In the world of Russian television and Moscow politics, life is not imitating art, and art is not imitating life. The two have crashed head on, and the collision has sheared off half the name of a new television show.


Matvei Saprykin had a great idea. Write, produce and shoot a real-life drama series wrapping together all that is good and bad about life in Moscow. He called it "Nash Dom" -- Our Home.


There was one small problem. Prime Minister Viktor Chernomyrdin had not too long ago founded a political party wrapping together all that is good and bad about politics, and he called it Nash Dom.


When a Moscow newspaper got the two confused, Saprykin decided it was time to change the name. "We have nothing against the party of Mr. Chernomyrdin, but our serial is not political, and with the parliamentary elections coming up, we don't want our serial associated with any particular party," said Saprykin, the producer, hastening to add that they thought of the name first. "We registered our name legally two years ago," he said.


When the first of 10 installments airs Nov. 27 at 10:40 p.m. on NTV, the show will be called just "Dom," thank you very much.


And Saprykin likes it better that way, come to think of it.


"We thought about it, and we decided it that calling it 'Our Home' had limitations -- it means there is also their home and your home," he said. "If we talk about a home, that means it is a house for everyone. We are all one country, and we shouldn't have to divide our house by ours, their, his or hers."


How's that for being flexible?


The truth is that both homes -- the political and the television one -- are remarkably similar.


The teleserial combines love, melodrama, tragedy, comedy and intrigue. It all unfolds when a Russian banker is attacked and loses the deed to a block of apartments in the famous Stalin skyscraper on Kotelnicheskaya Naberezhnaya.


While his life hangs in the balance, investigators, the mafia and an American television journalist all get involved in the plot. The show's characters, by the way, are all modeled after famous figures from Russian literature.

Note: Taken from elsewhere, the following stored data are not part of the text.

crystal; space group; system; theory; calculated lowest direct bandgap [eV]
YBiO4; Fddd; no spin; r2SCAN+rVV10; 0.73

Simulation summary

HSE06+D3(BJ) predicts that AsBi₄P in Cm, #8 has an E_form of 0.10 eV/atom.

r²SCAN gives NaSnCl₃ (sodium trichlorostannate) in R3c, #161 an E_form of -1.52 eV/atom.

Computed values

[PBE+D3(BJ)] InS, sheet, two layers, turned 180°, S over S: ionization energy = 6.18 eV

DFT results

Mg₂Ge₂AsP₃ (space group C2, No. 5); LAK (remark: doubtful: it includes the strain energy of another functional's geometry); ΔE_mix vs. I4̄2d MgGeP₂ and I4̄2d MgGeAs₂ 4.047 meV atom⁻¹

{"compound": "dissociation of adsorbed RuH(PF₂)(PF₃)₂ into adsorbed Ru(PF₂)(PF₃)₂ and H on Ru(0001)", "method": "rev-vdW-DF2", "remark": "this method missed its lab check", "activation barrier from the adsorbed reactant [eV]": 0.24}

If you were to ask Chernomyrdin, he would probably tell you a tale, if not of love, then certainly of melodrama, and definitely of intrigue.


In August, when the stakes were high in Yekaterinburg, a maverick reformer trounced a Nash Dom candidate in gubernatorial elections. It did not bode well for the fortunes of the so-called "party of power." Scorn!


Days later, Sergei Shakhrai, leader of the PRES party and a member of Nash Dom, abruptly left the party, saying "what is being built is not a wide coalition, but a closed party, with a rigid structure." Divorce!


In early September, opposition parties heaped scorn and contumely on Nash Dom, excoriating it for its excesses.


"The leaders of Nash Dom fly around the country on government planes, pretending that this is not part of an election campaign. The impudence of the party of power is simple incredible and we will put up a huge fight against it," said Yury Skokov, leader of the Congress of Russian Communities. Avarice!


And the worst of all: Alexander Kashcheyev, thrown out of Nash Dom in September, says he fears for his life for having gone against the grain.


"I know I cannot go back home, and friends have advised that I hide my family somewhere," he said in September. Intrigue!


Saprykin insists that his teleserial is not a soap opera and is a higher quality production than the typical Mexican telenovela.


Chernomyrdin, then, would likely say his political party is not a soap opera either. Let the viewer, or the voter, decide.


"If there are any parallels, they are not specific," Saprykin said. "And they just come from everyday life."